Why use the language attribute?

Question

Why should I use the language attribute in web pages?

The lang (or sometimes the xml:lang ) attribute specifies the natural language of the content of a web page. An attribute on the html tag sets the language for all the text on the page. If part of the page uses text in a different language, you can add a language attribute with a different value to the element that surrounds that content. For information about how to use language attributes see Declaring language in HTML.

Quick answer

Identifying the language of your content allows you to automatically do a number of things, from changing the look and behavior of a page, to extracting information, to changing the way that an application works. Some language applications work at the level of the document as a whole, some work on appropriately labeled document fragments.

It is best to add language information to your content now in order to be able to reap the benefits when new developments arise. It is simple to do when creating content, but more difficult to retrofit later.

Details

We list here a few of the ways that language information is useful at the moment, however, as specifications and browsers evolve in the future there could be numerous additional applications for language information.

Styling pages

Language attributes allow you to vary the styling of your content by language. For more information about how to do this, see Styling using the lang attribute.

For example, fonts or line spacing may need to change to accommodate different alphabets, style-generated quotation marks may need to be different by language, emphasis may need to be expressed in language dependent ways, etc.
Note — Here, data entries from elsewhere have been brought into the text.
207, 208, 209, 210], "clean": ["Si -0.005 -6.665 7.995", "Si -5.780 -5.554 8.754", "Si -5.777 -5.553 11.109", "Si -3.852 -4.442 11.896", "Si -3.850 -4.442 14.253", "Si -1.925 -3.331 15.039", "Si -1.923 -3.331 17.396", "Si -1.930 -3.331 7.995", "Si -0.005 -2.219 8.755", "Si -0.002 -2.219 11.110", "Si -5.777 -1.108 11.897", "Si -5.774 -1.108 14.254", "Si -1.925 -9.999 15.041", "Si -1.922 -9.998 17.399", "Si -3.855 -6.665 7.995", "Si -1.930 -5.553 8.755", "Si -1.927 -5.553 11.110", "Si -0.002 -4.443 11.897", "Si 0.000 -4.442 14.254", "Si -5.774 -3.331 15.040", "Si -5.772 -3.331 17.397", "Si -5.780 -3.331 7.995", "Si -3.855 -2.220 8.755", "Si -3.852 -2.219 11.110", "Si -1.927 -1.108 11.897", "Si -1.925 -1.108 14.254", "Si 1.925 -9.999 15.040", "Si 1.927 -9.998 17.398", "Si 1.920 -9.999 7.996", "Si -3.855 -8.887 8.755", "Si -3.852 -8.887 11.110", "Si -1.927 -7.776 11.897", "Si -1.925 -7.776 14.254", "Si 0.000 -6.665 15.041", "Si 0.003 -6.665 17.399", "Si -1.930 -9.999 7.996", "Si -0.005 -8.887 8.755", "Si -0.002 -8.887 11.110", "Si -5.777 -7.776 11.897", "Si -5.775 -7.776 14.254", "Si -3.849 -6.665 15.040", "Si -3.847 -6.664 17.398", "H -0.006 -6.665 6.500", "H -1.930 -3.330 6.500", "H -3.855 -6.665 6.500", "H -5.780 -3.330 6.500", "H 1.920 -9.999 6.501", "H -1.930 -9.998 6.501", "Si 0.002 -2.221 18.182", "Si 0.005 -2.221 20.539", "Si -5.770 -1.110 21.323", "Si -5.767 -1.110 23.679", "Si -1.918 -10.000 24.461", "Si -3.841 0.002 26.814", "Si 0.009 -8.898 27.601", "Si 0.013 -8.905 29.954", "Si -5.770 -7.782 30.723", "Si 0.003 -8.887 18.186", "Si 0.005 -8.887 20.544", "Si -5.769 -7.776 21.330", "Si -5.766 -7.776 23.689", "Si -3.843 -6.662 24.479", "Si -3.843 -6.660 26.840", "Si -1.912 -5.556 27.627", "Si -1.909 -5.555 29.989", "Si 0.002 -4.428 30.797", "Si -3.847 -2.221 18.183", "Si -3.844 -2.221 20.540", "Si -1.919 -1.110 21.326", "Si -1.917 -1.111 23.683", "Si 0.009 0.000 24.467", "Si -7.688 -0.001 26.822", "Si -3.839 -8.890 27.604", "Si -3.837 -8.890 29.958", "Si -1.905 -7.797 30.741", "Si -3.847 -8.887 18.184", "Si -3.845 -8.887 20.542", "Si -1.921 -7.775 21.329", "Si -1.920 -7.774 23.686", "Si 0.007 -6.666 24.473", "Si 0.008 -6.667 26.831", "Si -5.773 -5.549 27.622", "Si -5.778 -5.544 29.981", "Si -3.842 -4.434 30.739", "Si -5.771 -5.554 18.186", "Si -5.769 -5.553 20.544", "Si -3.844 -4.442 21.332", "Si -3.841 -4.440 23.691", "Si -1.914 -3.332 24.478", "Si -1.910 -3.331 26.839", "Si 0.013 -2.216 27.630", "Si 0.019 -2.213 29.995", "Si -5.746 -1.100 30.770", "Si -1.922 -5.553 18.185", "Si -1.920 -5.552 20.543", "Si 0.005 -4.442 21.329", "Si 0.008 -4.442 23.688", "Si -5.767 -3.329 24.475", "Si -5.765 -3.327 26.835", "Si -3.836 -2.214 27.612", "Si -3.829 -2.212 29.968", "Si -1.910 -1.112 30.788", "Si -5.774 -7.790 33.065", "Si -3.840 -6.678 33.782", "Si -3.822 -6.613 36.098", "Si -1.895 -5.645 37.032", "Si -0.009 -4.413 33.170", "Si -5.750 -3.319 33.932", "Si -5.720 -3.273 36.301", "Si -3.899 -2.225 37.466", "Si -1.898 -7.793 33.095", "Si 0.013 -6.664 33.854", "Si 0.045 -6.677 36.198", "Si -5.753 -5.545 36.970", "Si -3.858 -4.438 33.085", "Si -1.975 -3.354 33.979", "Si -1.959 -3.311 36.371", "Si 0.027 -2.187 37.013", "Si -5.744 -1.105 33.135", "Si -3.814 -0.003 33.952", "Si -3.743 -0.004 36.336", "Si 0.174 -8.879 37.071", "Si -1.901 -1.131 33.165", "Si -5.744 -9.991 33.901", "Si -5.620 -9.974 36.257", "Si -3.748 -8.755 37.034", "Ti -0.585 -0.309 39.518", "Ti -2.727 -4.400 39.128", "Si -2.671 -1.862 39.653", "Si -5.151 -3.692 39.618", "Si -0.505 -2.902 39.192", "Si -5.870 -1.144 39.292", "Ti -2.636 -8.344 41.699", "Ti -6.647 -2.582 41.297", "Si -4.844 -9.995 41.819", "Si -1.324 -1.669 41.788", "Si -4.409 -0.908 41.263", "Si -0.223 -9.242 41.332", "Ti 1.183 -6.410 44.045", "Ti -2.875 -0.623 43.548", "Si -1.046 -8.055 44.082", "Si -3.338 -9.756 44.017", "Si 1.277 -8.969 43.523", "Si -4.125 -7.315 43.566", "Ti 0.369 -5.284 39.558", "Ti -1.804 -9.588 38.938", "Si -1.866 -6.865 39.484", "Si -4.200 -8.688 39.406", "Si 0.282 -7.881 39.244", "Si -4.886 -6.035 39.141", "Ti -3.541 -3.333 41.757", "Ti -5.676 -7.571 41.178", "Si -5.774 -5.000 41.865", "Si -0.390 -6.683 41.729", "Si -3.433 -5.894 41.279", "Si -1.154 -4.240 41.383", "Ti 0.225 -1.395 44.049", "Ti -1.895 -5.629 43.549", "Si -2.006 -3.050 44.100", "Si -4.299 -4.763 44.017", "Si 0.313 -3.971 43.532", "Si -5.082 -2.299 43.587", "Ti -2.744 -4.474 46.310", "Ti -4.871 -8.693 45.804", "Si -4.969 -6.126 46.361", "Si 0.439 -7.808 46.278", "Si -2.665 -7.044 45.759", "Si -0.352 -5.357 45.844", "Ti -6.671 -2.546 48.572", "Ti -1.094 -6.762 48.063", "Si -1.200 -4.192 48.609", "Si -3.480 -5.863 48.547", "Si -6.568 -5.115 48.041", "Si -4.277 -3.416 48.095", "Ti -2.899 -0.589 50.856", "Ti -5.016 -4.821 50.359", "Si -5.063 -2.253 50.893", "Si 0.284 -3.974 50.809", "Si -2.791 -3.169 50.309", "Si -0.483 -1.494 50.405", "Ti -4.902 -8.685 53.062", "Ti -1.255 -2.908 52.556", "Si -1.350 -0.335 53.104", "Si -3.643 -2.025 53.033", "Si -6.732 -1.256 52.513", "Si -2.514 -9.568 52.584", "Ti -1.781 -9.472 46.307", "Ti -5.828 -3.692 45.814", "Si -5.926 -1.121 46.362", "Si -0.515 -2.813 46.288", "Si -3.613 -2.041 45.768", "Si -1.316 -0.356 45.839", "Ti -5.710 -7.545 48.574", "Ti -2.056 -1.761 48.064", "Si -0.240 -9.191 48.608", "Si -4.445 -0.860 48.547", "Si -7.531 -0.113 48.039", "Si -3.319 -8.417 48.092", "Ti -1.937 -5.592 50.855", "Ti -4.053 -9.821 50.362", "Si -4.098 -7.254 50.894", "Si 1.243 -8.979 50.807", "Si -1.828 -8.170 50.308", "Si 0.481 -6.492 50.409", "Ti -5.864 -3.684 53.062", "Ti -0.293 -7.909 52.556", "Si -0.388 -5.336 53.104", "Si -2.681 -7.026 53.033", "Si -5.769 -6.257 52.513", "Si -3.476 -4.567 52.584"], "doped": ["Si -0.005 -6.665 7.842", "Si -5.780 -5.554 8.601", "Si -5.746 -5.555 10.957", "Si -3.817 -4.444 11.745", "Si -3.790 -4.445 14.102", "Si -1.861 -3.334 14.889", "Si -1.834 -3.335 17.247", "Si -1.930 -3.331 7.842", "Si -0.005 -2.219 8.602", "Si 0.029 -2.221 10.957", "Si -5.742 -1.110 11.745", "Si -5.714 -1.111 14.102", "Si -1.861 -10.002 14.890", "Si -1.833 -10.003 17.248", "Si -3.855 -6.665 7.842", "Si -1.930 -5.553 8.601", "Si -1.896 -5.555 10.957", "Si 0.033 -4.444 11.745", "Si 0.060 -4.445 14.103", "Si -5.711 -3.334 14.890", "Si -5.683 -3.336 17.249", "Si -5.780 -3.331 7.842", "Si -3.855 -2.220 8.601", "Si -3.821 -2.221 10.957", "Si -1.892 -1.110 11.745", "Si -1.865 -1.111 14.102", "Si 1.989 -10.002 14.888", "Si 2.016 -10.004 17.245", "Si 1.920 -9.999 7.842", "Si -3.855 -8.887 8.602", "Si -3.821 -8.889 10.958", "Si -1.892 -7.778 11.746", "Si -1.865 -7.779 14.104", "Si 0.064 -6.668 14.891", "Si 0.091 -6.669 17.250", "Si -1.930 -9.999 7.842", "Si -0.005 -8.887 8.602", "Si 0.029 -8.889 10.958", "Si -5.742 -7.778 11.746", "Si -5.715 -7.779 14.103", "Si -3.786 -6.668 14.890", "Si -3.759 -6.668 17.249", "H -0.006 -6.665 6.347", "H -1.930 -3.330 6.347", "H -3.855 -6.665 6.347", "H -5.780 -3.330 6.347", "H 1.920 -9.999 6.347", "H -1.930 -9.998 6.347", "Si 0.094 -2.224 18.034", "Si 0.122 -2.225 20.392", "Si -5.649 -1.115 21.178", "Si -5.623 -1.115 23.535", "Si -1.770 -10.007 24.321", "Si -3.671 -0.005 26.679", "Si 0.183 -8.896 27.458", "Si 0.206 -8.894 29.812", "Si -5.572 -7.787 30.610", "Si 0.096 -8.894 18.034", "Si 0.125 -8.896 20.392", "Si -5.648 -7.783 21.180", "Si -5.619 -7.784 23.538", "Si -3.685 -6.677 24.317", "Si -3.651 -6.683 26.672", "Si -1.732 -5.571 27.485", "Si -1.702 -5.575 29.851", "Si 0.267 -4.472 30.564", "Si -3.755 -2.225 18.035", "Si -3.727 -2.226 20.394", "Si -1.799 -1.117 21.183", "Si -1.772 -1.119 23.543", "Si 0.156 -0.006 24.325", "Si -7.517 -0.008 26.683", "Si -3.666 -8.901 27.475", "Si -3.647 -8.903 29.837", "Si -1.715 -7.812 30.630", "Si -3.755 -8.893 18.033", "Si -3.728 -8.894 20.390", "Si -1.797 -7.784 21.172", "Si -1.769 -7.787 23.526", "Si 0.155 -6.673 24.316", "Si 0.183 -6.675 26.671", "Si -5.576 -5.573 27.430", "Si -5.537 -5.583 29.771", "Si -3.642 -4.449 30.585", "Si -5.679 -5.558 18.038", "Si -5.652 -5.559 20.397", "Si -3.723 -4.447 21.186", "Si -3.696 -4.448 23.547", "Si -1.767 -3.339 24.341", "Si -1.740 -3.341 26.705", "Si 0.186 -2.222 27.494", "Si 0.210 -2.219 29.862", "Si -5.556 -1.111 30.658", "Si -1.830 -5.557 18.036", "Si -1.803 -5.558 20.395", "Si 0.126 -4.447 21.183", "Si 0.152 -4.447 23.542", "Si -5.619 -3.335 24.330", "Si -5.593 -3.335 26.690", "Si -3.665 -2.222 27.477", "Si -3.643 -2.216 29.837", "Si -1.725 -1.094 30.637", "Si -5.558 -7.787 32.971", "Si -3.614 -6.673 33.703", "Si -3.645 -6.522 36.033", "Si -1.722 -5.479 36.973", "Si 0.365 -4.496 32.900", "Si -5.478 -3.327 33.824", "Si -5.631 -3.292 36.213", "Si -4.351 -1.990 37.751", "Si -1.695 -7.826 32.997", "Si 0.212 -6.687 33.758", "Si 0.151 -6.661 36.125", "Si -5.621 -5.551 36.888", "Si -3.593 -4.452 32.931", "Si -1.573 -3.398 33.515", "Si -1.474 -3.453 35.808", "Si 0.137 -2.184 36.892", "Si -5.548 -1.112 33.035", "Si -3.630 -0.032 33.898", "Si -3.778 0.102 36.315", "Si 0.216 -8.868 37.031", "Si -1.695 -1.105 33.006", "Si -5.551 -9.989 33.801", "Si -5.557 -9.946 36.173", "Si -3.732 -8.645 36.975", "Ti -0.641 -0.258 39.565", "Ti -2.788 -4.433 39.156", "Si -2.700 -1.881 39.569", "Si -5.216 -3.680 39.641", "Si -0.544 -2.857 39.065", "Si -5.952 -1.110 39.280", "Ti -2.675 -8.322 41.736", "Ti -6.724 -2.553 41.286", "Si -4.877 -9.976 41.847", "Si -1.380 -1.640 41.790", "Si -4.467 -0.881 41.243", "Si -0.280 -9.232 41.331", "Ti 1.141 -6.393 44.045", "Ti -2.915 -0.611 43.554", "Si -1.082 -8.041 44.082", "Si -3.373 -9.738 44.028", "Si 1.249 -8.955 43.536", "Si -4.171 -7.299 43.582", "Ti 0.276 -5.254 39.507", "Ti -1.811 -9.565 38.928", "Si -1.923 -6.886 39.565", "Si -4.207 -8.656 39.368", "Si 0.259 -7.859 39.211", "Si -4.950 -6.025 39.113", "Ti -3.584 -3.324 41.744", "Ti -5.713 -7.570 41.158", "Si -5.837 -4.989 41.864", "Si -0.433 -6.672 41.714", "Si -3.510 -5.896 41.301", "Si -1.199 -4.219 41.372", "Ti 0.185 -1.382 44.052", "Ti -1.935 -5.620 43.550", "Si -2.046 -3.036 44.093", "Si -4.340 -4.749 44.010", "Si 0.264 -3.952 43.528", "Si -5.123 -2.280 43.574", "Ti -2.773 -4.461 46.305", "Ti -4.902 -8.680 45.819", "Si -4.998 -6.113 46.359", "Si 0.410 -7.800 46.279", "Si -2.690 -7.034 45.762", "Si -0.385 -5.349 45.846", "Ti -6.690 -2.539 48.571", "Ti -1.114 -6.756 48.065", "Si -1.220 -4.185 48.607", "Si -3.500 -5.857 48.546", "Si -6.590 -5.107 48.040", "Si -4.298 -3.405 48.094", "Ti -2.907 -0.587 50.856", "Ti -5.027 -4.819 50.360", "Si -5.073 -2.251 50.892", "Si 0.274 -3.974 50.808", "Si -2.801 -3.166 50.313", "Si -0.493 -1.490 50.409", "Ti -4.902 -8.685 53.062", "Ti -1.255 -2.908 52.556", "Si -1.350 -0.335 53.104", "Si -3.643 -2.025 53.033", "Si -6.732 -1.256 52.513", "Si -2.514 -9.568 52.584", "Ti -1.809 -9.461 46.313", "Ti -5.861 -3.682 45.810", "Si -5.955 -1.109 46.362", "Si -0.544 -2.802 46.287", "Si -3.642 -2.028 45.769", "Si -1.345 -0.347 45.847", "Ti -5.728 -7.539 48.573", "Ti -2.077 -1.754 48.068", "Si -0.259 -9.185 48.610", "Si -4.465 -0.854 48.547", "Si -7.553 -0.109 48.043", "Si -3.340 -8.408 48.097", "Ti -1.945 -5.590 50.854", "Ti -4.062 -9.818 50.367", "Si -4.106 -7.250 50.893", "Si 1.235 -8.976 50.805", "Si -1.838 -8.167 50.311", "Si 0.470 -6.487 50.411", "Ti -5.864 -3.684 53.062", "Ti -0.293 -7.909 52.556", "Si -0.388 -5.336 53.104", "Si -2.681 -7.026 53.033", "Si -5.769 -6.257 52.513", "Si -3.476 -4.567 52.584", "F -2.863 -2.574 35.962"]}, "notes_on_the_results": {"warnings": ["At the interface r²SCAN puts F 0.13 eV lower in place of Si, so the main values aren't those of its lowest site.", "Inside C54-TiSi₂, r²SCAN puts F 0.16 eV lower in place of Si, so the main value from there isn't counted from its lowest site."]}, "run_times": ["r²SCAN relaxation in our DFT code, 49 runs (210 to 211 atoms): 224 to 1,415 s each on 16 vCPUs (AMD EPYC, Intel Xeon).", "search of the dopant's sites with the learned potential PET-MAD 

is the highest of several saddles.", "rev-vdW-DF2": [0.58, 1.09, 1.4, 3.4, 4.8], "r²SCAN+rVV10": [0.51, 1.06, 1.7, 3.7, 5.0], "optB88-vdW": [0.61, 1.1, 1.3, 3.3, 4.7], "RPBE": [0.63, 1.03, 2.1, 4.0, 5.3], "bonds_at_the_saddle": "Ir–C 3.44 Å", "log10_prefactor": 13.0}, {"step": "CH2CHCH2* + H* → CH3CHCH2*", "times": "1/2", "values": "as above"}, {"step": "CH3CHCH2* → CH3CHCH2(g)", "times": "1/2", "values": "as above"}, {"step": "CH2CCH2* → CH2CCH2(g)", "times": "1/2", "rev-vdW-DF2": [1.9, 1.9, -1.0, 2.3, 4.6], "r²SCAN+rVV10": [2.34, 2.34, -5.7, -1.5, 1.4], "optB88-vdW": [1.69, 1.69, 1.2, 4.1, 6.2], "RPBE": [0.93, 0.93, 9.3, 10.8, 11.9], "log10_prefactor": 19.0}, {"step": "CO* → CO(g)", "times": "3", "values": "as above"}, {"step": "Ir* → Ir(s)", "values": "as above"}]}, "by_thermodynamics": {"about": "Each reactant's most favourable overall reaction by itself or with the film, whatever its rate, among the calculated solids and this network's gases, by rev-vdW-DF2's free energy at 300 °C.", "Ir(CH2CHCH2)(CO)3": {"reaction": "11/4 IrSi(s) + Ir(CH2CHCH2)(CO)3(g) → 5/4 Ir3Si(s) + 3/2 SiO2(s) + 19/4 C(s) + 5/4 CH4(g)", "electronic energy, and free energy at 200, 300 and 400 °C with each gas at 1 bar, in eV": {"rev-vdW-DF2": [-8.96, -8.15, -7.99, -7.82], "r²SCAN+rVV10": [-9.68, -8.87, -8.71, -8.55], "optB88-vdW": [-9.25, -8.44, -8.28, -8.11], "RPBE": [-6.67, -5.85, -5.7, -5.53]}, "agreement": "The functionals agree on the sign at 300 °C, where they differ by up to 3.01 eV, or 39% of its mean size."}, "SiH3N(CH3)2": {"reaction": "SiH3N(CH3)2(g) → 1/4 Si3N4(s) + 1/4 SiC(s) + H2(g) + 7/4 CH4(g)", "electronic energy, and free energy at 200, 300 and 400 °C with each gas at 1 bar, in eV": {"rev-vdW-DF2": [-2.97, -3.84, -4.0, -4.16], "r²SCAN+rVV10": [-3.24, -4.11, -4.27, -4.43], "optB88-vdW": [-3.0, -3.87, -4.04, -4.19], "RPBE": [-2.63, -3.5, -3.66, -3.82]}, "agreement": "The functionals agree on the sign at 300 °C, where they differ by up to 0.61 eV, or 15% of its mean size."}}, "decomposition_in_the_gas": {"method": "Single points in Gaussian bases in our DFT code, on PBE0-D3(BJ) structures, for the single steps that a search with the learned potential OrbMol-v2 found likeliest. Saddles have transition-state theory's rates, and bonds that break without one a ceiling, from rejoining at every collision. The rates are for 10 Pa of the vapour in 100 Pa of N2, and are forward ones alone, so less is lost where the products rejoin. Surfaces, chains and routes of several steps aren't counted, and can be far faster. Against 5 measured rates of silanes' and aluminium alkyls' eliminations at high pressure, the rates were off by a mean factor of 18.1 in ωB97M-V, 19.8 in PBE0-D3(BJ) and 86.0 in r²SCAN-D4. As free-energy barriers, in ωB97M-V, 8 differences between them of over 0.2 eV (0.68 on average) were 29% off, and 100% had the right sign. So ωB97M-V missed our pass mark (tenfold, with differences under 50% off and 85% right in sign). No transition metal's rate was checked, nor the slowing at low pressure. These rates aren't in the simulation.", "Ir(CH2CHCH2)(CO)3": {"fastest_at_400_°C": "Ir(CH2CHCH2)(CO)3 → Ir(CH2CHCH2)(CO)2 + CO", "log10 of a ceiling on the calculated channels' forward rate per second at 200, 300 and 400 °C": {"ωB97M-V": [6.3, 6.6, 6.7], "PBE0-D3(BJ)": [5.6, 6.2, 6.6], "r²SCAN-D4": [5.3, 6.1, 6.5], "ωB97M(2)": [5.9, 6.4, 6.7], "CCSD(T)": [6.3, 6.7, 6.7]}}, "SiH3N(CH3)2": {"fastest_at_400_°C": "SiH3N(CH3)2 → SiHN(CH3)2 + H2", "log10 of the calculated channels' forward rate per second at 200, 300 and 400 °C": 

["O", 0.4911, 0.8811, 0.6911], ["Sc", 0.3445, 0.9922, 0.6187], ["Sc", 0.0241, 0.4932, 0.6669], ["O", 0.6285, 0.5564, 0.8531], ["O", 0.5954, 0.4097, 0.7435], ["Sc", 0.8235, 0.9922, 0.9385], ["O", 0.8925, 0.0076, 0.6929], ["Sc", 0.6333, 0.2705, 0.6625], ["O", 0.8133, 0.7551, 0.6512], ["O", 0.3401, 0.1652, 0.7709], ["O", 0.6713, 0.4537, 0.64], ["Sc", 0.3324, 0.0158, 0.9431], ["O", 0.1702, 0.9975, 0.9228], ["O", 0.4966, 0.4977, 0.9631], ["O", 0.1974, 0.5436, 0.644], ["O", 0.504, 0.1657, 0.9221], ["O", 0.6757, 0.5083, 0.919], ["O", 0.237, 0.3804, 0.6925], ["O", 0.9974, 0.9938, 0.9622], ["O", 0.1926, 0.1598, 0.6639], ["Sc", 0.738, 0.5329, 0.8263], ["O", 0.007, 0.5217, 0.5937], ["Sc", 0.826, 0.4965, 0.9401], ["O", 0.6235, 0.3562, 0.8012], ["Sc", 0.3376, 0.5046, 0.6208], ["O", 0.0434, 0.8375, 0.6971], ["O", 0.8192, 0.8226, 0.9221], ["Sc", 0.606, 0.5765, 0.6559], ["O", 0.3136, 0.1554, 0.598], ["O", 0.9953, 0.005, 0.5983], ["O", 0.8195, 0.1634, 0.963], ["O", 0.8862, 0.5752, 0.6848], ["O", 0.1923, 0.8381, 0.5951], ["Nb", 0.985, 0.6616, 0.8762], ["Sc", 0.1913, 0.02, 0.747], ["O", 0.0008, 0.2113, 0.7282], ["Sc", 0.6734, 0.6398, 0.8875], ["O", 0.9992, 0.6539, 0.9183], ["Sc", 0.4993, 0.3429, 0.9372], ["O", 0.4831, 0.4901, 0.5962], ["O", 0.8324, 0.678, 0.5967], ["O", 0.4941, 0.6812, 0.6467], ["O", 0.8847, 0.5308, 0.8488], ["O", 0.188, 0.1326, 0.7128], ["O", 0.998, 0.9839, 0.759], ["O", 0.7159, 0.0642, 0.7186], ["O", 0.9946, 0.4961, 0.9633], ["Sc", 0.8205, 0.8438, 0.6138], ["O", 0.6809, 0.8408, 0.9648], ["Sc", 0.8348, 0.5013, 0.6134], ["Sc", 0.3425, 0.5113, 0.9346], ["O", 0.1523, 0.7781, 0.8658], ["O", 0.0017, 0.193, 0.6448], ["O", 0.8393, 0.6648, 0.9631]]}, "definitions": "The barrier for holes is the channel's valence edge less the insulator's, and that for electrons is the insulator's conduction edge less the channel's. By our own rule, the glass's valence edge passes over one filled level for every 20 anions, which in oxides usually puts it 0.2 to 0.7 eV under the highest, and with nitrogen can put it further. Its conduction edge passes over up to as many empty levels that are spread over fewer than ten atoms.", "run_times": ["r²SCAN and HSE06 on the channel's crystal (4 atoms): 11 s on 16 vCPUs (Intel Xeon).", "melt, quench and vibrations of the glass with PET-MAD, 6 runs (108 atoms): 2,754 to 2,903 s each on 4 vCPUs (AMD EPYC).", "r²SCAN relaxation of the glass in the DFT code, 6 runs (108 atoms): 147 to 1,071 s each on 16 vCPUs (AMD EPYC, Intel Xeon).", "levels of the glass in the DFT code, once with HSE06 and twice with dielectric-dependent PBE0, 6 runs (108 atoms): 247 to 573 s each on 16 vCPUs (AMD EPYC, Intel Xeon).", "melt and quench of the insulator on the channel with PET-MAD, 10 runs (285 atoms): 665 to 1,555 s each on 16 vCPUs (AMD EPYC, Intel Xeon).", "r²SCAN relaxation of the stack in the DFT code, 10 runs (375 atoms): 385 to 1,239 s each on 16 vCPUs (AMD EPYC, Intel Xeon)."]}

The following example shows how you could set a specific font for embedded Arabic text in a page.

body {
    font-family: "Palatino Linotype", "Book Antiqua", Palatino, serif;
    }
:lang(ar) {
    font-family: "Traditional Arabic", "Al Bayan", serif;}

Another example of language-dependent behavior is hyphenation. Hyphenation rules are very language dependent. The description of the hyphens property in CSS (which at the time of writing is just starting to see adoption by browsers) says "Correct automatic hyphenation requires a hyphenation resource appropriate to the language of the text being broken. The UA is therefore only required to automatically hyphenate text for which the author has declared a language (e.g. via HTML lang or XML xml:lang) and for which it has an appropriate hyphenation resource."

Other typographic and layout features that are affected by language include line-breaking, justification, and case conversion, and more are coming as the specifications develop.

Font selection

User-agents can (and do) use language information to select language-appropriate fonts, which improves the overall user experience of the page.

For example, in a page encoded in Unicode, text in Simplified Chinese, Traditional Chinese, Japanese, and Korean languages may share the same code point for an ideographic character, but speakers of these languages expect the glyphs used to vary in small details from language to language. In the absence of explicit styling applied by the content author, some browsers automatically assign appropriate fonts according to the language of the content. The illustration in the picture below shows the effect on text of changing nothing but the language attribute value in a browser such as Firefox or Internet Explorer.

Search

Although automatic language detection is commonly used by major search engines to identify the language of resources, page internal markup can be used to improve the quality of search results based on the user's linguistic preferences.

Spelling and grammar checkers

Authoring tools can adapt spelling and grammar checking based on the language of the content, or ignore content that is not in the language of the spelling checker. This can significantly improve efficiency when checking spelling.

Browsers have also recently begun to allow users to check the spelling of the text they type into forms or elements with the contenteditable attribute set. A browser that takes into account information about the language of the content can provide a more effective user experience.

Translation

Translation tools can use the language attributes to recognize pages or sections of text in a particular language and automatically adjust the workflow process or protect text from changes by the translator in translation tools.

Non-text readers

Language information assists speech synthesizers and Braille translators to produce usable results. These applications need to know whether they can produce output from the text, or whether perhaps they need to switch to a different language mode.

Language tagging is recommended by the W3C Web Accessibility Guidelines, which is enforced by governmental policies in some countries, eg. UK - Disability Discrimination Act (UK).

Parsers and scripts

Tagging content with language information also allows for language-specific processing.

For example, a script or XSLT style sheet could be used to do various things, including:

Bear in mind that when you create the information you do not always know how people will want to process your information later.

By the way

The usefulness of language tagging has increased over recent years, as technology has progressed, and it will continue to increase as we go forward. In many cases, these applications may not be things you see as important when first developing your content, but may grow in value as time progresses. However, we are currently faced with a circular problem. People who don't see the applications of language information do not provide information about the language of their content. Language-related applications are slow to be deployed until this information is widely applied to content. This cycle can be broken by content authors declaring language information as a matter of course. The more content is tagged and tagged correctly, the more useful and pervasive such applications will become. Adding language information is usually easy to do, and carries no penalties.